So there are firms like ours and we are doing this right now in Australia for firms, designing, developing, prototyping and testing what are the features and the application and the experiences that will be going on the heads up display.

What do people want, what will they find value in. Are we going to do that or are we going to partner with a radio station or publisher or traffic company or something to deliver the content for that.

What’s the financial model for that and then just like every computer, inside a car is a computer with a content manager and system and working software to kind of program all that.

Darren:

To create that personalised, customised experience of you travelling in that vehicle.

Phil:

If you Google this in consulting world it’s probably called something like passenger economy or some such concept.

Darren:

So an area for me which is absolutely ready for disruption is energy utilities. First of all we’ve got ridiculous numbers of pricing models; we’ve got a system that largely locks people in, that switching feels like a pain. We’ve got companies out there that are profiting from ’phone us up and we’ll find you a better deal’ and you know that they are doing it on the basis of whatever commission they are going to earn from giving you a better deal.

So where do ecosystems or market places work in say power and when I say power I mean electricity and gas but also all utilities? I heard just recently that AGL was looking at buying a broadband supplier to actually bundle all this together. How does this work as an ecosystem or a market place? I imagine its more market place.

Phil:

Yes it is more market place but there are multiple threads to this. The longest-term one that nobody has resolved yet, is let’s say for twenty years people have been talking about the connected home; you know where we all have a Jetson home.

Darren:

My own Rosie.

Phil:

So the Telco’s think that they might be able to own that, the energy companies think they might be able to own that, the tech companies, your television thought they might have a go at it, even companies like Schneider electric that do your power points and wiring, they thought they might.

So everyone’s thinking ultimately that’s the iron throne, being able to win connected home. Nobody has really been able to crack it yet for an array of reasons.

So then you have this second force which is, we call it open futures and you can see it in open banking now and it’s this desire of governments wanting more transparency from corporations and more competition between corporations and more privacy for citizens.

So what that means in banking is the open banking legislation. February next year the banks will have to open up their customer data so that if you want to share your customer data to another supplier or competitive firm to you know, provide you with an exciting new service or competitive rate offer, you can do that.

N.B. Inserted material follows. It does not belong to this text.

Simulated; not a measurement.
{"formula": "AlPSe", "space_group": "C2/m", "property": "band gap", "method": {"name": "HSE06, without phonons or spin–orbit coupling, but for the values that name the coupling", "program": "dft", "known_error": "In our tests on 150 semiconductors to which it gave 1 to 4 eV, HSE06 missed the measured gap by 0.3 eV on average, and was up to about 1 eV too narrow in ionic ones."}, "notes": ["HSE06's band edges were sought on its k-mesh, at points where the ground state's bands lie at or near their edges, and where its own levels pointed to a narrower gap. So a place that symmetry doesn't fix is usually taken from those bands, and is only rough.", "Coordinates of k are in the reciprocal axes of the conventional cell."], "structure": {"cell": {"a": 12.816, "b": 3.6, "c": 6.91, "beta": 116.73}, "sites": [["Al", "4i", 0.1963, 0, 0.1158], ["P", "4i", 0.1844, 0, 0.442], ["Se", "4i", 0.3935, 0, 0.1376]], "relaxed_in": "r²SCAN+rVV10", "starting_structure": "a calculated one from the Alexandria database"}, "values": {"band_gap_eV": 1.37, "gap_type": "indirect", "valence_top_at": "near k = (0.31, 0, −0.04)", "conduction_bottom_at": "near k = (0.55, 0, 0.05)", "least_direct_gap_eV": 1.46, "least_direct_gap_at": "near k = (0.5, 0, −0.03)", "band_gap_with_spin_orbit_eV": 1.38}, "ground_state": {"method": "r²SCAN+rVV10", "program": "dft", "energy_above_hull_meV_per_atom": 131, "band_gap_eV": 0.81, "magnetic_order": "none"}, "notes_on_the_results": {"notes": ["At their nearest, the two edges' k-points lie 0.20 Å⁻¹ apart.", "The gap with spin–orbit coupling is HSE06's, plus the 0.01 eV that the coupling adds to the gap in r²SCAN on this structure."]}, "run_times": {"this_property": ["HSE06 single point with band energies (6 atoms, 108 k-points, bands at 5 k-points): 12 s on 16 vCPUs (AMD EPYC).", "r²SCAN single point, 2 runs (6 atoms): 6 s (64 k-points) and 10 s (288 k-points) on 4 vCPUs (AMD EPYC).", "r²SCAN single point with band energies (6 atoms, 200 k-points, bands at 240 k-points): 8 s on 16 vCPUs (AMD EPYC).", "r²SCAN single point with band energies, 2 runs (6 atoms, 200 k-points): 8 s (bands at 22 k-points) and 11 s (bands at 44 k-points) on 4 vCPUs (AMD EPYC).", "r²SCAN+SOC single point with band energies (6 atoms, 108 k-points, with a search for the band edges over many further k-points): 6 s on 16 vCPUs (AMD EPYC).", "Together these used 9.3 vCPU-minutes.", "Of these, the runs added for a study of the band edges with spin–orbit coupling (methods run: r²SCAN, r²SCAN+SOC) used 6.1 vCPU-minutes.", "A calculation may also rest on runs that weren't added for it."]}}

So once you start to do that then there is a big ecosystem that will spring up off the top of your data. That legislation is going to roll though energy next and so when it does the energy retailer and the energy distributors will have to do exactly the same thing. They will have to open up, using API’s, all of your customer data so that any competitor if you want can come in.

Darren:

With my permission.

Phil:

With your permission, absolutely and so when that happens then you have this platform that is an ecosystem but in this case it’s been forced upon those companies to allow innovation and choice and competition to come in.

Now what we can see which is getting back to your point is that if you are a bank and you are thinking about open banking and how you can use it not just to defend but to attack and to advance yourself you might be thinking, well how can I move into energy and energy pricing and energy insurance.

Darren:

Knowing the bank strategies they will be thinking about entanglement: how can I get more fingers into my customers so they can’t move.

Phil:

After energy it goes into Telco and so all three of those sectors suddenly become a lot softer at the edges between them and they become a lot more open.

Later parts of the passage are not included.